In an indication of the dividing line Mr Brown intends to draw with the Tories over the next month, he said tonight: “The people of this country have fought too hard to get Britain on the road to recovery to allow anybody to take us back on the road to recession.”
Labour’s focus as it seeks an historic fourth successive term of office will be on securing the economic recovery, protecting frontline services while halving the deficit and renewing the country’s politics.
But Mr Brown’s principal message will be that he is committed to improving voters’ living standards.
In an eve-of-announcement interview with the Daily Mirror, the Prime Minister said this election was “not about small issues – it is the big choice”.
Arguing Labour has “come so far in taking Britain out of recession”, he urged the public to stick with him to see the job through.
He said he and Chancellor Alistair Darling had proven more successful in managing the recession than the Tories in the 1980s and 1990s.

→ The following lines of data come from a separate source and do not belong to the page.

First-principles data

- single Cu adatom on a 1-ML pseudomorphic W overlayer on Ru(0001): GGA-PBEsol (remark: the same calculation in r2SCAN+rVV10 missed its lab check on metal adatoms; the added element's arrangement is assumed) adsorption energy from the free atom (negative if bound) -4.085 eV
- isolated Ru atom adsorbed on W(110) covered by two pseudomorphic Mo overlayers: RPBE (remark: the same calculation in r2SCAN+rVV10 missed its lab check on metal adatoms; the added element's arrangement is assumed) adsorption energy from the free atom (negative if bound) -5.715 eV
- Rh/Cu(111) (single adatom): GGA-PBEsol (remark: the same calculation in r2SCAN+rVV10 missed its lab check on metal adatoms; functionals disagree on its spin) adsorption energy from the free atom (negative if bound) -4.182 eV
- single Cu adatom on a 1-ML pseudomorphic Nb overlayer on Mo(110): GGA-PBEsol (remark: the same calculation in r2SCAN+rVV10 missed its lab check on metal adatoms; the added element's arrangement is assumed) adsorption energy from the free atom (negative if bound) -3.781 eV
- C/Ta(110) (single adatom): RPBE (remark: not checked against measurements) adsorption energy from the free atom (negative if bound) -8.607 eV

“Everybody predicted rapidly rising unemployment, far higher than it is now, but unemployment is lower than America and the rest of Europe,” he said.
“Everybody predicted that there would be a mortgage repossession rise equivalent to the 1990s; there has not been that rise.
“Everybody predicted there would be a lot more business failures; we have managed to keep businesses going.
“Do we throw this away now?”
As well as the Prime Minister’s “GB On The Road” campaign, Labour will be seeking to make use of social networking sites and email.
After negative campaigning by the Tories about Mr Brown, Labour will be trying to persuade voters of what they call the Prime Minister’s “granite-like resilience, authenticity and vision for the future”.
Tory leader David Cameron will be portrayed as “plastic PR and slogans”.
The whole Cabinet, which will hold its usual Tuesday morning meeting before Mr Brown heads to Buckingham Palace, will also start campaigning immediately.
Some will be working the phone bank at Labour’s Victoria Street headquarters, others will be visiting crucial constituencies.